I’ve also heard that while crossing either ocean, peanut butter falls through a black hole and gets replaced with some nasty thing involving yeast.
Basically the same cookie, but not as good. Seriously, the British M.O. for American imports seems to be “like that, only blander. No, less flavour! LESS!”
In Portugal, marmelada is quince jam (which according to Wikipedia is called “quince cheese”). It’s sometimes served on its own in slices, since it’s very firm compared to citrus marmalades… more of a paste than a jam, really.
Growing up, we’d often smear it on some fresh crusty Portuguese-style cornbread (which is nothing like US-style cornbread with is made with cornmeal and levened with baking powder, but rather a very crusty and dense yeast-leavened bread made from corn and wheat flours). It’s a really nice accompaniment to sliced cheese, too… I sometimes make sandwiches with alternating slices of sharp white cheese and marmelada.
No!:eek: We don’t have baked beans for breakfast!! We do have pinto beans or refried beans with our breakfast eggs, though. That is tasty! When I think of baked beans I think of something you’d serve with BBQ or hotdogs.
Woodchuck is an American cider brand available in most (if not all) grocery stores in the Northern Virginia/DC metro area. I understand it’s widely available elsewhere as well. It’s a good substitute when I can’t find Strongbow.
Water is an inherent component of orange juice. If there were orange juice with no water whatsoever, it would be, as panache put it, orange paste or orange powder. The liquid part of orange juice IS water.
“Washing up” is just a variation of “washing” in my experience. Washing up before a meal would (usually) mean to wash your hands and/or face before sitting down at the table. But washing up after a meal could well mean washing the dishes and washing/wiping the tabletop (depending what it’s made of or covered with).
So I’m confused…why do I see some people squeeze the juice out of oranges into a cup and drink it without adding any tap water to it first?
Because I’ve seen many people do that before. They take an orange, hold it over a cup, squeeze it, the juice comes out, and they drink it. They don’t add water first, they just drink it as is.
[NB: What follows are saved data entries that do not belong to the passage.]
1. HgTaS2 (space group #166): r2SCAN+rVV10 elastic constant (C11) 127 GPa, elastic constant (C12) 24.8 GPa, elastic constant (C13) 8.6 GPa, elastic constant (C33) 48.0 GPa, elastic constant (C44) 6.2 GPa, elastic constant (C14) 4.6 GPa
2. SrIrPdAl5 (space group #44): r2SCAN elastic constant (C44) 35.7 GPa, elastic constant (C55) 46.7 GPa, elastic constant (C66) 62.0 GPa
formula; case; theory; remark; result
PF3 adsorbed on Si-terminated tetragonal MoSi2(112) precovered with 15.7 Si per nm²; 1.65 nm² cell; rev-vdW-DF2; "the search may have missed a lower arrangement of the layer; the layer is metastable"; "shortest bond from adsorbate P to surface Si 2.33 Å; longest F-P bond length within the adsorbate 1.71 Å"
PF2 adsorbed on Si-terminated NiSi2(111); -; rev-vdW-DF2; -; "shortest bond from adsorbate P to surface Si 2.34 Å; F-P bond length within the adsorbate 1.62 Å"
atomic P adsorbed on Ni/Si-terminated NiSi(010) (axes b < a < c); -; rev-vdW-DF2; -; "shortest bond from adsorbate P to surface Si 2.22 Å; shortest bond from adsorbate P to surface Ni 2.27 Å"
atomic P surface species on the Si-terminated (10-12) face of NbSi₂; -; rev-vdW-DF2; -; "shortest bond from adsorbate P to surface Si 2.24 Å; shortest bond from adsorbate P to surface Nb 2.67 Å"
{"formula": "Pb3Zn3Te4Se2", "sg": "P1, triclinic", "xc": "HSE06 hybrid DFT", "remark": "doubtful: it includes the strain energy of another functional's geometry", "energy of mixing from PbZnSe2 and PbZnTe2 in the R3m structure [meV/atom]": 3.883}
Simulation summary

Calculations on Sr₃Ag (Pm3̄m, #221) with PBEsol (remark: doubtful: the cell and its end members may not have kept one structure) yield a mixing enthalpy (reference states: Sr and Ag, both in space group Fm3̄m) of 64.05 meV per atom.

I think we’re talking about (lololol) apples and oranges, is what I’m starting to think.
My points (again) are just this:
Some Orange Juice you don’t have to add water to. Like the kind in cartons.
Some you do. Like the frozen cans of it.
That’s it. That’s all. Now are numbers 1 or 2 the case or not? Just a simple yes or no will suffice. If yes, then there is no debate about it because that’s all I’m (and have been) trying to say, haha.
Concentrated orange juice is what you get if you buy the frozen stuff in the little cans to which you have to add some water (typically 2 or 3 cans) to get it back to the right level.
“Not from concentrate” is typically seen on cartons of orange juice (or other juices) in the case with the milk. It ready to drink, but is not fresh squeezed and may have been pasteurized to extend its shelf life.
Both of them try to approximate what you get if you just squeeze an orange over a cup.
You could call it “orange juice” if you take frozen concentrate and reconstitute it from a can.
You could also call it “cheese” what we put on hamburgers.
While both are culinarily somewhat valid definitions, they do not enlighten us as to the etymology. Why do we call it orange juice? Because of how it was made when it was named — that is, unsweetened, no additives, squeezed directly from the fruit — regardless how it later came to be industrially processed and packaged.
We are concerned with how it came to be called orange juice in the first place; frozen concentrate came later.
I don’t get what the argument about orange juice is all about.
You can buy “Orange juice from concentrate”
You can buy “Orange juice not from concentrate” (that’s how it tends to be labelled in Britain, anyway)
You can squeeze your own oranges
You can dilute any of the above, should you wish
I’m presuming that if you know where to get it, it’s possible to buy the concentrate for the top option, too, just not at the supermarket
What am I missing?
Since we’re in an etymological discussion about what things are called, and why, some of us are spinning theories about word usage while others are talking recipes. I have no idea why that is.